Exercise directions:
Only one stretch of the data below is needed. Output the lines from the one with "Mg2PbN (magnesium lead" up to and including the one with "flow at room", exactly as they stand.

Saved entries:

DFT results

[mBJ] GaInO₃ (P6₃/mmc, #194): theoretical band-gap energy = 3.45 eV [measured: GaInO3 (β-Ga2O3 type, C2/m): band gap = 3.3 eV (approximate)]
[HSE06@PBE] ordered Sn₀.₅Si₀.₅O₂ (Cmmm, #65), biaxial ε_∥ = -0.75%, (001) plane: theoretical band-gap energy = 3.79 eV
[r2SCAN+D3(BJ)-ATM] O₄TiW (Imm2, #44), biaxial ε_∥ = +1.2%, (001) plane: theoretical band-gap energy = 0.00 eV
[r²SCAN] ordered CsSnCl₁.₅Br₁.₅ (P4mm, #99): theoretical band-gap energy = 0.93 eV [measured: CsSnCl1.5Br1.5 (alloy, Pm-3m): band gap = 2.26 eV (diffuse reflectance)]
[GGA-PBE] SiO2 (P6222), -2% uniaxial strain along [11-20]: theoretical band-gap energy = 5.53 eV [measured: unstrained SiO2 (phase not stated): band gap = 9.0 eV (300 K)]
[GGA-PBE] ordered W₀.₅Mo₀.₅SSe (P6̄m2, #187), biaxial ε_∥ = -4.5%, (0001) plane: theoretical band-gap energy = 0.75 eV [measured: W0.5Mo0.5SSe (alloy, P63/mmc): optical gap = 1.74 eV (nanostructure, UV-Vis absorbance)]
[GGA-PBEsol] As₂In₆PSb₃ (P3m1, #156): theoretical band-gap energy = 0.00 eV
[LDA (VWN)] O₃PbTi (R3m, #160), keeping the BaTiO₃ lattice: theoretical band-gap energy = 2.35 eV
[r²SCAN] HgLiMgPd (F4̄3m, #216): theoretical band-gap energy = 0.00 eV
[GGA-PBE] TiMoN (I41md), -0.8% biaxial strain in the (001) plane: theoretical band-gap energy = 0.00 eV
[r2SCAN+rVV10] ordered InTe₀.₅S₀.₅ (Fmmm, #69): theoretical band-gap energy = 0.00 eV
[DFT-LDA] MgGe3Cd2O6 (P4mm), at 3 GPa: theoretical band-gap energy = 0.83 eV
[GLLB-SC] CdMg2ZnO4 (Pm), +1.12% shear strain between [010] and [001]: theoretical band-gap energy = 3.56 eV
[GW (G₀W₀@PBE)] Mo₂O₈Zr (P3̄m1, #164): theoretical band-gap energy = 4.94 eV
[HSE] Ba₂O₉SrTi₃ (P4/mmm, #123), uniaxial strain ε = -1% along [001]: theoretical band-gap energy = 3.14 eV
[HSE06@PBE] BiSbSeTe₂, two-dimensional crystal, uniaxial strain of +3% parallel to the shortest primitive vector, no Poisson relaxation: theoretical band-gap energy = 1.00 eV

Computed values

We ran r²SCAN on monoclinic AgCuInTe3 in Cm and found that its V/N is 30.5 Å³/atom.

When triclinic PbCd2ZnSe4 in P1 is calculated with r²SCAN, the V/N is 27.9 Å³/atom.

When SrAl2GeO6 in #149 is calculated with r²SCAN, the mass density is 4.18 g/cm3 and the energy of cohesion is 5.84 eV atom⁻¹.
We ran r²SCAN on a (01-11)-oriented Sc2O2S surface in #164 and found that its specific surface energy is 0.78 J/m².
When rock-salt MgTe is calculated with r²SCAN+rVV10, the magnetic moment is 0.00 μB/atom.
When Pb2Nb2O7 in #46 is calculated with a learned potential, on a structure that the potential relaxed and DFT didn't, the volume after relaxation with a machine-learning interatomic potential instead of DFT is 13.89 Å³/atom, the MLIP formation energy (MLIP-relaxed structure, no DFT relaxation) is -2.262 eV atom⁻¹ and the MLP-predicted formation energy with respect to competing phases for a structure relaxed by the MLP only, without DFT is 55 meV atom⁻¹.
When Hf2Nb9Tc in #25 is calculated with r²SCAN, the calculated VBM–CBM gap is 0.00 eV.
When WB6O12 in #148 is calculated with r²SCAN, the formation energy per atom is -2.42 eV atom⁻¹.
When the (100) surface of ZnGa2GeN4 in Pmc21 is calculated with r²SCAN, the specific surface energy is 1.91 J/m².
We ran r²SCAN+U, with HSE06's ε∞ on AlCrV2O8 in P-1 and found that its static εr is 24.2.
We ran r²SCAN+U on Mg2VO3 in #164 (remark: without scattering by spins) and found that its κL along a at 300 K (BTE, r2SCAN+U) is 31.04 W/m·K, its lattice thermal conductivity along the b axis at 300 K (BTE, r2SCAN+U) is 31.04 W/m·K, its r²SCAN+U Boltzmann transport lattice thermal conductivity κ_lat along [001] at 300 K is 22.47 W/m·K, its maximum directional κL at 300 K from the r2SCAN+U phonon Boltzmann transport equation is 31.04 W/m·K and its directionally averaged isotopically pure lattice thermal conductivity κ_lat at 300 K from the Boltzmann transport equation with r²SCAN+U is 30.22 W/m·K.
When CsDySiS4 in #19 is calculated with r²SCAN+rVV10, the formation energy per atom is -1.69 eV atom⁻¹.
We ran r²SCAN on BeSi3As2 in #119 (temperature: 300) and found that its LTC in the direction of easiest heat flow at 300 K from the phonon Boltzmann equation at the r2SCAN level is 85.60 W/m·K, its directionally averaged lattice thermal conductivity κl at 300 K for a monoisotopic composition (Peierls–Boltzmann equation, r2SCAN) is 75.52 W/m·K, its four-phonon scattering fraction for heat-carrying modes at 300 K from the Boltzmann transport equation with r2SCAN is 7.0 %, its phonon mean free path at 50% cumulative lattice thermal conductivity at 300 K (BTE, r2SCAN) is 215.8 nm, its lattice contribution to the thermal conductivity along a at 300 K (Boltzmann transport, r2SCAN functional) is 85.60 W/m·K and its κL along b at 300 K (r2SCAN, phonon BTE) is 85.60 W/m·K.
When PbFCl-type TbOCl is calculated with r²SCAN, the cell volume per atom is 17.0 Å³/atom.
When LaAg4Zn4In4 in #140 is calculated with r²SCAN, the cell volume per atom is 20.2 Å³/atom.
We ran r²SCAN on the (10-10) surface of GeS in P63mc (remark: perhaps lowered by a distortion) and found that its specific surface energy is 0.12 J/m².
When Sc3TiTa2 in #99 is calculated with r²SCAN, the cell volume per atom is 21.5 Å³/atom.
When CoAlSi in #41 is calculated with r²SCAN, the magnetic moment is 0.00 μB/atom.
--
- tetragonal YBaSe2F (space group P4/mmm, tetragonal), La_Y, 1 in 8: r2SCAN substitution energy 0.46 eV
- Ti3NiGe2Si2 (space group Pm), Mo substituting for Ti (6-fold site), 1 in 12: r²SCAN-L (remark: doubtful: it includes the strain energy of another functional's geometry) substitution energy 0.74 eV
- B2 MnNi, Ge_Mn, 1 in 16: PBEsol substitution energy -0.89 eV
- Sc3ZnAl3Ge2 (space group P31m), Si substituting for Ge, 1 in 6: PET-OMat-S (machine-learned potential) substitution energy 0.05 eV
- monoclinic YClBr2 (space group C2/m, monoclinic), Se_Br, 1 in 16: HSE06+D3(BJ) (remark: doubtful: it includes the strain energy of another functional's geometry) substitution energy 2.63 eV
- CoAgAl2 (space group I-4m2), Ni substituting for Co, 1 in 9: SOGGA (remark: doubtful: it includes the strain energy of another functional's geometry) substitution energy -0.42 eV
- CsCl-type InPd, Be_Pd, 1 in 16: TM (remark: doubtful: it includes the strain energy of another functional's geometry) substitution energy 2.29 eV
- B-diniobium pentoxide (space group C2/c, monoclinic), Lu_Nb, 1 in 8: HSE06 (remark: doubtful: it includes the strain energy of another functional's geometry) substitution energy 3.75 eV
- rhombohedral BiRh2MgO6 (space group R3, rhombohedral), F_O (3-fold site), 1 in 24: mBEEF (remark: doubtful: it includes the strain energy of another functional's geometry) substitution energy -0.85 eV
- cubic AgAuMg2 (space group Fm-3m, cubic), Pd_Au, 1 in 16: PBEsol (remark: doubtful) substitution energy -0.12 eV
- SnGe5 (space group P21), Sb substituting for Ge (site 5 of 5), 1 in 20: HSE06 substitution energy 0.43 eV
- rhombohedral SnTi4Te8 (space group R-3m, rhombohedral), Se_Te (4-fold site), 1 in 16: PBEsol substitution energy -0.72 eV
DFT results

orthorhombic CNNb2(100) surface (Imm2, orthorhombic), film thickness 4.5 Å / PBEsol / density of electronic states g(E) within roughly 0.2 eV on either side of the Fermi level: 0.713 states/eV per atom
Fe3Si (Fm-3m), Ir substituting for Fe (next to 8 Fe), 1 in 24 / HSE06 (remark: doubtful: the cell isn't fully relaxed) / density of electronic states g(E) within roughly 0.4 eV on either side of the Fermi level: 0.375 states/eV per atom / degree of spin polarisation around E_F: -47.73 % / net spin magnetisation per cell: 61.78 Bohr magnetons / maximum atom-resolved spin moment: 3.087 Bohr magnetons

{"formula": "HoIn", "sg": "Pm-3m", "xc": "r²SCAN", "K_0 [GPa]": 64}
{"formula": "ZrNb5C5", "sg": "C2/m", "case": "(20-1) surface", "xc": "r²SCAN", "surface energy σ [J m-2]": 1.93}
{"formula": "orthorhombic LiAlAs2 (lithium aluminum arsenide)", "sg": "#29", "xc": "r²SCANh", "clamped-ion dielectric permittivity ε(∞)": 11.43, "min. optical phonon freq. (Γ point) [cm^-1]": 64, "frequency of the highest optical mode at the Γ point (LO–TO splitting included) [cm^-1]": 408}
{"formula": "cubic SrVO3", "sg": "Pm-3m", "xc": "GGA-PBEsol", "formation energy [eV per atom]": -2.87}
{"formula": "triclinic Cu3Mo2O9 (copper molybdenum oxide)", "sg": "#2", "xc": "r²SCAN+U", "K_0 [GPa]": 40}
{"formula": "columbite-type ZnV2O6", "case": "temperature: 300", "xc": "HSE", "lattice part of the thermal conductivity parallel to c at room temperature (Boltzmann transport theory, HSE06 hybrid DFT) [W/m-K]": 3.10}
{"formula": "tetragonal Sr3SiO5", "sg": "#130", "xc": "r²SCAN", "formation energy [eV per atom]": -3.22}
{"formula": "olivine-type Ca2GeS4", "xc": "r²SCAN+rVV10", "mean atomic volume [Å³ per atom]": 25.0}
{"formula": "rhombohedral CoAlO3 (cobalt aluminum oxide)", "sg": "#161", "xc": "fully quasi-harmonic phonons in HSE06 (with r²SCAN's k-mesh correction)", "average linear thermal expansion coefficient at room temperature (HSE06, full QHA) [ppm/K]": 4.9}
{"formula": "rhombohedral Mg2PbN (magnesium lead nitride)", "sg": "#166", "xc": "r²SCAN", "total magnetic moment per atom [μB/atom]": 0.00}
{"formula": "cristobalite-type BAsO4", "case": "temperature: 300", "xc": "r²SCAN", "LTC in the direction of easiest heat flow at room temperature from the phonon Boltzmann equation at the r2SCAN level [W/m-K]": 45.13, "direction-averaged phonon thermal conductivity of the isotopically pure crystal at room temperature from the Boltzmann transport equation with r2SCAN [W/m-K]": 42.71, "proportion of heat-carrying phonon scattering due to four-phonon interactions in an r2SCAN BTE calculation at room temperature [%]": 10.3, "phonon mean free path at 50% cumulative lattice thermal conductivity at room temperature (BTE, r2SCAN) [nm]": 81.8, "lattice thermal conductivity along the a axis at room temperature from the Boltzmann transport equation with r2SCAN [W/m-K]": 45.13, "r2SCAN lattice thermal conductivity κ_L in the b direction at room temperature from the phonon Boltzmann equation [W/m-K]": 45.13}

Solution:
{"formula": "rhombohedral Mg2PbN (magnesium lead nitride)", "sg": "#166", "xc": "r²SCAN", "total magnetic moment per atom [μB/atom]": 0.00}
{"formula": "cristobalite-type BAsO4", "case": "temperature: 300", "xc": "r²SCAN", "LTC in the direction of easiest heat flow at room temperature from the phonon Boltzmann equation at the r2SCAN level [W/m-K]": 45.13, "direction-averaged phonon thermal conductivity of the isotopically pure crystal at room temperature from the Boltzmann transport equation with r2SCAN [W/m-K]": 42.71, "proportion of heat-carrying phonon scattering due to four-phonon interactions in an r2SCAN BTE calculation at room temperature [%]": 10.3, "phonon mean free path at 50% cumulative lattice thermal conductivity at room temperature (BTE, r2SCAN) [nm]": 81.8, "lattice thermal conductivity along the a axis at room temperature from the Boltzmann transport equation with r2SCAN [W/m-K]": 45.13, "r2SCAN lattice thermal conductivity κ_L in the b direction at room temperature from the phonon Boltzmann equation [W/m-K]": 45.13}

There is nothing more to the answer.